I've already hinted that I believe firmly that divorce should not be seen as such an easy way out as many people today see it. I've heard comments from many people that going through the hassle of changing your name just adds that much more hassle to the divorce process, and that kind of comment makes me so sad. David and I do not consider divorce an option for us - we're in it for the long haul - and we're not going to do anything to make leaving easier for any kind of "just in case" or leave any knots untied. We're committing to one another fully. We're becoming a family. We two are going to become one. I want us to be a unit, not just two individual people who have decided to spend our lives together.
 I want my husband to be the head of the household.
As much as I love to share and fight for my own opinions and like to think I'm a strong leader-type woman, I believe in the Biblical view that a man is the head over his wife. I know that David is a man who honors God, and I want to respect and follow him wherever God leads us. I also think that a family can be stronger where the children see their father as a strong leader and see him treating their mother with honor and respect. I think that giving up my own name and taking on David's is just another step to letting him take the lead in our relationship.

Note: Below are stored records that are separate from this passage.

Relaxed structures: HfTaC2

Films of HfTaC2 with (110) faces were cut to different thicknesses. Each has the bulk's composition, and bare surfaces. Indices refer to the conventional cell of the ordered crystal (P4/nmm). On the cubic axes of the simpler crystal in which Hf and Ta aren't told apart, (110) is of the type {100}. The in-plane lattice was held at the bulk's, and all atoms relaxed.

The (110) surface of HfTaC2 (P4/nmm), 4.5 Å film, relaxed in r2SCAN:
16
Lattice="9.0766 0 0 0 4.549 0 0 0 15.2602" pbc="T T F"
C 1.19 1.137 6.473
C 5.638 1.137 6.487
Hf 7.925 1.137 6.525
Hf 1.151 3.412 6.525
C 3.439 3.412 6.487
C 7.886 3.412 6.473
Ta 3.395 1.137 6.638
Ta 5.681 3.412 6.638
Ta 5.681 1.137 8.622
Ta 3.395 3.412 8.622
Hf 1.151 1.137 8.736
Hf 7.925 3.412 8.736
C 3.439 1.137 8.773
C 7.886 1.137 8.787
C 1.19 3.412 8.787
C 5.638 3.412 8.773

The (110) surface of HfTaC2 (P4/nmm), 4.5 Å film, relaxed in PBEsol:
16
Lattice="9.0265 0 0 0 4.5204 0 0 0 15.2602" pbc="T T F"
C 1.182 1.13 6.472
C 5.607 1.13 6.488
Hf 7.883 1.13 6.533
Hf 1.144 3.39 6.533
C 3.419 3.39 6.488
C 7.845 3.39 6.472
Ta 3.378 1.13 6.641
Ta 5.649 3.39 6.641
Ta 5.649 1.13 8.619
Ta 3.378 3.39 8.619
Hf 1.144 1.13 8.727
Hf 7.883 3.39 8.727
C 3.419 1.13 8.773
C 7.845 1.13 8.788
C 1.182 3.39 8.788
C 5.607 3.39 8.773

The (110) surface of HfTaC2 (P4/nmm), 6.8 Å film, relaxed in r2SCAN:
24
Lattice="9.0766 0 0 0 4.549 0 0 0 17.5204" pbc="T T F"
C 1.186 1.137 6.414
C 7.89 3.412 6.414
C 5.622 1.137 6.487
Hf 7.92 1.137 6.512
Hf 1.157 3.412 6.512
C 3.455 3.412 6.487
Ta 3.42 1.137 6.683
Ta 5.657 3.412 6.683
Hf 1.116 1.137 8.76
C 3.434 1.137 8.76
Ta 5.721 1.137 8.76
C 7.909 1.137 8.76
C 1.168 3.412 8.76
Ta 3.356 3.412 8.76
C 5.642 3.412 8.76
Hf 7.961 3.412 8.76
Ta 3.42 1.137 10.837
Ta 5.657 3.412 10.837
C 5.622 1.137 11.033
Hf 7.92 1.137 11.009
Hf 1.157 3.412 11.009
C 3.455 3.412 11.033
C 1.186 1.137 11.106
C 7.89 3.412 11.106

The (110) surface of HfTaC2 (P4/nmm), 6.8 Å film, relaxed in PBEsol:
24
Lattice="9.0265 0 0 0 4.5204 0 0 0 17.5204" pbc="T T F"
C 1.176 1.13 6.423
C 7.85 3.39 6.423
C 5.596 1.13 6.495
Hf 7.878 1.13 6.53
Hf 1.149 3.39 6.53
C 3.43 3.39 6.495
Ta 3.4 1.13 6.689
Ta 5.626 3.39 6.689
Hf 1.11 1.13 8.76
C 3.415 1.13 8.76
Ta 5.686 1.13 8.76
C 7.866 1.13 8.76
C 1.16 3.39 8.76
Ta 3.34 3.39 8.76
C 5.612 3.39 8.76
Hf 7.916 3.39 8.76
Ta 3.4 1.13 10.831
Ta 5.626 3.39 10.831
C 5.596 1.13 11.025
Hf 7.878 1.13 10.991
Hf 1.149 3.39 10.991
C 3.43 3.39 11.025
C 1.176 1.13 11.097
C 7.85 3.39 11.097

The (110) surface of HfTaC2 (P4/nmm), 9.0 Å film, relaxed in r2SCAN:
32
Lattice="9.0766 0 0 0 4.549 0 0 0 19.7806" pbc="T T F"
C 1.199 1.137 6.401
C 7.878 3.412 6.401
C 5.621 1.137 6.511
Hf 7.906 1.137 6.49
Hf 1.171 3.412 6.49
C 3.456 3.412 6.511
Ta 3.43 1.137 6.68
Ta 5.647 3.412 6.68
C 3.431 1.137 8.725
C 7.906 1.137 8.699
C 1.17 3.412 8.699
C 5.645 3.412 8.725
Hf 1.116 1.137 8.761
Ta 5.712 1.137 8.834
Ta 3.365 3.412 8.834
Hf 7.961 3.412 8.761
Ta 3.365 1.137 10.947
Ta 5.712 3.412 10.947
Hf 7.961 1.137 11.019
Hf 1.116 3.412 11.019
C 1.17 1.137 11.081
C 5.645 1.137 11.055
C 3.431 3.412 11.055
C 7.906 3.412 11.081
Ta 5.647 1.137 13.101
Ta 3.43 3.412 13.101
Hf 1.171 1.137 13.291
C 3.456 1.137 13.27
C 5.621 3.412 13.27
Hf 7.906 3.412 13.291
C 7.878 1.137 13.379
C 1.199 3.412 13.379

The (110) surface of HfTaC2 (P4/nmm), 9.0 Å film, relaxed in PBEsol:
32
Lattice="9.0265 0 0 0 4.5204 0 0 0 19.7806" pbc="T T F"
C 1.188 1.13 6.414
C 7.839 3.39 6.414
C 5.594 1.13 6.524
Hf 7.866 1.13 6.513
Hf 1.16 3.39 6.513
C 3.433 3.39 6.524
Ta 3.409 1.13 6.692
Ta 5.618 3.39 6.692
C 3.413 1.13 8.738
C 7.863 1.13 8.711
C 1.163 3.39 8.711
C 5.614 3.39 8.738
Hf 1.11 1.13 8.769
Ta 5.679 1.13 8.834
Ta 3.348 3.39 8.834
Hf 7.916 3.39 8.769
Ta 3.348 1.13 10.947
Ta 5.679 3.39 10.947
C 5.614 1.13 11.042
Hf 7.916 1.13 11.012
Hf 1.11 3.39 11.012
C 3.413 3.39 11.042
C 1.163 1.13 11.07
C 7.863 3.39 11.07
Ta 5.618 1.13 13.088
Ta 3.409 3.39 13.088
Hf 1.16 1.13 13.268
C 3.433 1.13 13.257
C 5.594 3.39 13.257
Hf 7.866 3.39 13.268
C 7.839 1.13 13.366
C 1.188 3.39 13.366

The (110) surface of HfTaC2 (P4/nmm), 11.3 Å film, relaxed in r2SCAN:
40
Lattice="9.0766 0 0 0 4.549 0 0 0 22.0409" pbc="T T F"
C 1.207 1.137 6.39
C 7.87 3.412 6.39
C 5.614 1.137 6.527
Hf 7.906 1.137 6.486
Hf 1.171 3.412 6.486
C 3.462 3.412 6.527
Ta 3.435 1.137 6.69
Ta 5.642 3.412 6.69
C 7.904 1.137 8.684
C 1.172 3.412 8.684
Hf 1.112 1.137 8.766
C 3.436 1.137 8.75
Ta 5.716 1.137 8.839
Ta 3.36 3.412 8.839
C 5.641 3.412 8.75
Hf 7.964 3.412 8.766
C 1.17 1.137 11.02
Ta 3.396 1.137 11.02
C 5.629 1.137 11.02
Hf 7.947 1.137 11.02
Hf 1.13 3.412 11.02
C 3.447 3.412 11.02
Ta 5.68 3.412 11.02
C 7.907 3.412 11.02
Ta 5.716 1.137 13.202
Ta 3.36 3.412 13.202
Hf 1.112 1.137 13.275
C 3.436 1.137 13.291
C 5.641 3.412 13.291
Hf 7.964 3.412 13.275
C 7.904 1.137 13.357
C 1.172 3.412 13.357
Ta 3.435 1.137 15.351
Ta 5.642 3.412 15.351
C 5.614 1.137 15.513
C 3.462 3.412 15.513
Hf 7.906 1.137 15.555
Hf 1.171 3.412 15.555
C 1.207 1.137 15.651
C 7.87 3.412 15.651

The (110) surface of HfTaC2 (P4/nmm), 11.3 Å film, relaxed in PBEsol:
40
Lattice="9.0265 0 0 0 4.5204 0 0 0 22.0409" pbc="T T F"
C 1.193 1.13 6.415
C 7.833 3.39 6.415
C 5.589 1.13 6.543
Hf 7.865 1.13 6.514
Hf 1.162 3.39 6.514
C 3.438 3.39 6.543
Ta 3.415 1.13 6.707
Ta 5.612 3.39 6.707
C 7.861 1.13 8.7
C 1.165 3.39 8.7
Hf 1.11 1.13 8.776
C 3.416 1.13 8.768
Ta 5.679 1.13 8.841
Ta 3.347 3.39 8.841
C 5.611 3.39 8.768
Hf 7.917 3.39 8.776
C 1.163 1.13 11.02
Ta 3.379 1.13 11.02
C 5.603 1.13 11.02
Hf 7.9 1.13 11.02
Hf 1.126 3.39 11.02
C 3.423 3.39 11.02
Ta 5.647 3.39 11.02
C 7.863 3.39 11.02
Ta 5.679 1.13 13.2
Ta 3.347 3.39 13.2
Hf 1.11 1.13 13.265
C 3.416 1.13 13.273
C 7.861 1.13 13.341
C 1.165 3.39 13.341
C 5.611 3.39 13.273
Hf 7.917 3.39 13.265
Ta 3.415 1.13 15.334
Ta 5.612 3.39 15.334
C 5.589 1.13 15.498
Hf 7.865 1.13 15.527
Hf 1.162 3.39 15.527
C 3.438 3.39 15.498
C 1.193 1.13 15.625
C 7.833 3.39 15.625

Relaxed crystal structures

Al7BN8 (Cm), relaxed in HSE06:
{"group": "Cm", "cell": {"a": 9.742, "b": 6.083, "c": 7.169, "beta": 132.65}, "sites": [["Al", "2a", 0, 0, 0], ["Al", "2a", 0.0956, 0, 0.6773], ["Al", "2a", 0.5165, 0, 0.0039], ["Al", "4b", 0.2642, 0.2519, 0.5117], ["Al", "4b", 0.3427, 0.2444, 0.1728], ["B", "2a", 0.5891, 0, 0.6738], ["N", "2a", 0.324, 0, 0.0039], ["N", "2a", 0.4208, 0, 0.6709], ["N", "2a", 0.7932, 0, 0.9759], ["N", "2a", 0.9059, 0, 0.6751], ["N", "4b", 0.073, 0.2717, 0.5229], ["N", "4b", 0.1506, 0.2456, 0.1745]]}

BN (Amm2), relaxed in HSE06:
{"group": "Amm2", "cell": {"a": 2.494, "b": 6.043, "c": 6.299}, "sites": [["B", "2a", 0, 0, 0.077], ["N", "2b", 0.5, 0, 0.9288], ["N", "4d", 0, 0.21, 0.2153], ["B", "4e", 0.5, 0.2984, 0.284]]}

B3O3N (R32), relaxed in HSE06:
{"group": "R32", "cell": {"a": 8.136, "c": 3.655}, "sites": [["N", "3a", 0, 0, 0], ["B", "9d", 0.1777, 0, 0], ["O", "9e", 0.4779, 0, 0.5]]}

B12O15N2 (R32), relaxed in HSE06:
{"group": "R32", "cell": {"a": 12.18, "c": 9.633}, "sites": [["N", "3a", 0, 0, 0], ["N", "3b", 0, 0, 0.5], ["B", "9d", 0.1189, 0, 0], ["B", "9e", 0.1182, 0, 0.5], ["B", "18f", 0.2349, 0.8964, 0.5514], ["O", "18f", 0.1274, 0.9055, 0.0671], ["O", "18f", 0.1233, 0.8969, 0.5494], ["O", "9e", 0.3434, 0, 0.5]]}

B21O24N5 (R32), relaxed in HSE06:
{"group": "R32", "cell": {"a": 16.241, "c": 12.022}, "sites": [["N", "3a", 0, 0, 0], ["N", "3b", 0, 0, 0.5], ["N", "9e", 0.2582, 0, 0.5], ["B", "9d", 0.0892, 0, 0], ["B", "9e", 0.0888, 0, 0.5], ["B", "9e", 0.3458, 0, 0.5], ["B", "18f", 0.1729, 0.9176, 0.5366], ["B", "18f", 0.2624, 0.8411, 0.5729], ["O", "18f", 0.0967, 0.9313, 0.0575], ["O", "18f", 0.0911, 0.9214, 0.5386], ["O", "18f", 0.1771, 0.8392, 0.5689], ["O", "18f", 0.3462, 0.9205, 0.5376]]}

B18O21N4 (R32), relaxed in HSE06:
{"group": "R32", "cell": {"a": 23.932, "c": 11.193}, "sites": [["N", "3a", 0, 0, 0], ["N", "9d", 0.1754, 0, 0], ["B", "9d", 0.0602, 0, 0], ["B", "9d", 0.235, 0, 0], ["B", "18f", 0.1711, 0.0512, 0.0567], ["B", "18f", 0.2814, 0.0976, 0.1121], ["O", "18f", 0.1135, 0.0499, 0.0547], ["O", "18f", 0.2248, 0.0991, 0.1116], ["O", "18f", 0.2871, 0.0493, 0.056], ["O", "9e", 0.4799, 0, 0.5]]}

B3O3N (R32), relaxed in HSE06:
{"group": "R32", "cell": {"a": 20.351, "c": 14.117}, "sites": [["N", "3a", 0, 0, 0], ["N", "3b", 0, 0, 0.5], ["N", "9e", 0.2051, 0, 0.5], ["N", "18f", 0.276, 0.9339, 0.5279], ["B", "9d", 0.0712, 0, 0], ["B", "9e", 0.0709, 0, 0.5], ["B", "9e", 0.2744, 0, 0.5], ["B", "18f", 0.1374, 0.9332, 0.5302], ["B", "18f", 0.2062, 0.8674, 0.555], ["B", "18f", 0.2784, 0.8068, 0.5852], ["B", "18f", 0.3469, 0.9353, 0.5281], ["O", "18f", 0.0777, 0.9463, 0.0509], ["O", "18f", 0.0723, 0.9369, 0.5327], ["O", "18f", 0.1397, 0.8693, 0.5558], ["O", "18f", 0.2098, 0.8044, 0.5796], ["O", "18f", 0.346, 0.8708, 0.5582], ["O", "9e", 0.4122, 0, 0.5]]}

B17O21N3 (C2), relaxed in HSE06:
{"group": "C2", "cell": {"a": 9.06, "b": 16.337, "c": 10.025, "beta": 98.06}, "sites": [["N", "2a", 0, 0.0011, 0], ["N", "2b", 0, 0.5, 0.5], ["N", "2b", 0, 0.7567, 0.5], ["B", "2a", 0, 0.0893, 0], ["B", "4c", 0.0172, 0.2157, 0.1195], ["B", "4c", 0.9429, 0.9563, 0.1064], ["B", "2b", 0, 0.5884, 0.5], ["B", "2b", 0, 0.8437, 0.5], ["B", "4c", -0.0028, 0.713, 0.6232], ["B", "4c", -0.002, 0.8403, 0.7381], ["B", "4c", 0.9396, 0.4565, 0.6051], ["B", "4c", 0.9225, 0.3353, 0.7337], ["B", "4c", 0.7712, 0.4511, 0.7668], ["O", "2a", 0, 0.2579, 0], ["O", "4c", 0.0146, 0.132, 0.1195], ["O", "4c", 0.0334, 0.257, 0.238], ["O", "4c", 1.0038, 0.8819, 0.1454], ["O", "4c", 0.8288, 0.9886, 0.1654], ["O", "4c", 0.0003, 0.6296, 0.6199], ["O", "4c", -0.0067, 0.7563, 0.7393], ["O", "4c", 0.0003, 0.8839, 0.6196], ["O", "4c", 0.9852, 0.3779, 0.6387], ["O", "4c", 0.8353, 0.4931, 0.6722], ["O", "4c", 0.8122, 0.3708, 0.7953]]}

B21O24N5 (C2), relaxed in HSE06:
{"group": "C2", "cell": {"a": 10.031, "b": 16.391, "c": 12.989, "beta": 111.98}, "sites": [["N", "2a", 0, 0.0382, 0], ["N", "4c", 0.2577, 0.9, 0.8751], ["N", "2b", 0, 0.5, 0.5], ["N", "2b", 0, 0.7563, 0.5], ["B", "2a", 0, 0.1265, 0], ["B", "4c", 0.0946, 0.9929, 0.9604], ["B", "4c", 0.3387, 0.8513, 0.8289], ["B", "4c", 0.2141, 0.867, 0.9595], ["B", "4c", 0.2194, 0.9818, 0.8366], ["B", "4c", 0.3359, 0.7439, 0.9527], ["B", "4c", 0.3373, 0.9624, 0.7096], ["B", "2b", 0, 0.588, 0.5], ["B", "2b", 0, 0.8431, 0.5], ["B", "4c", 0.1248, 0.7126, 0.5023], ["B", "4c", 0.2418, 0.8398, 0.5074], ["B", "4c", 0.0896, 0.4567, 0.4529], ["O", "4c", 0.1228, 0.1675, 0.0093], ["O", "4c", 0.1374, 0.9157, 1.0022], ["O", "4c", 0.1393, 1.0262, 0.8813], ["O", "4c", 0.2517, 0.7886, 0.9944], ["O", "4c", 0.2638, 1.0114, 0.7563], ["O", "4c", 0.3782, 0.7745, 0.8703], ["O", "4c", 0.3745, 0.8829, 0.7454], ["O", "4c", 0.3793, 0.9934, 0.6303], ["O", "4c", 0.1212, 0.6295, 0.5032], ["O", "4c", 0.242, 0.7561, 0.5043], ["O", "4c", 0.1221, 0.8832, 0.5056], ["O", "4c", 0.3588, 0.8811, 0.5082]]}

B21O24N5 (P312), relaxed in HSE06:
{"group": "P312", "cell": {"a": 14.303, "c": 7.297}, "sites": [["N", "1a", 0, 0, 0], ["N", "1d", "1/3", "2/3", 0.5], ["N", "3j", 0.1693, 0.8307, 0], ["B", "3j", 0.0581, 0.9419, 0], ["B", "3j", 0.2268, 0.7732, 0], ["B", "3k", 0.3921, 0.6079, 0.5], ["B", "6l", 0.1852, 0.9043, 0.145], ["B", "6l", 0.2932, 0.8449, 0.2961], ["O", "6l", 0.1361, 0.965, 0.1318], ["O", "6l", 0.2485, 0.9104, 0.2904], ["O", "6l", 0.2881, 0.7817, 0.1494], ["O", "6l", 0.3461, 0.8444, 0.4493]]}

 I get to keep my initials and my signature.
Okay, this isn't as much a firm reason as it is a kind of perk, but it's true. David and I have the same last initial, so I will stay "Laura X" even with my last name changed. Since my signature is just basically the first letters of my first and last names with a cursive squiggle following them, that won't really change either. It's nice to not have to learn an all new signature to go with my new name, I suppose.
I know the process will be complicated, and I know there will be times when I miss my name, but these reasons seem pretty important to me and I'm super excited to commit this fully to the man I love and to dive into our lives as a family.
Are you / did you change your name? What reasons did you have for your decision?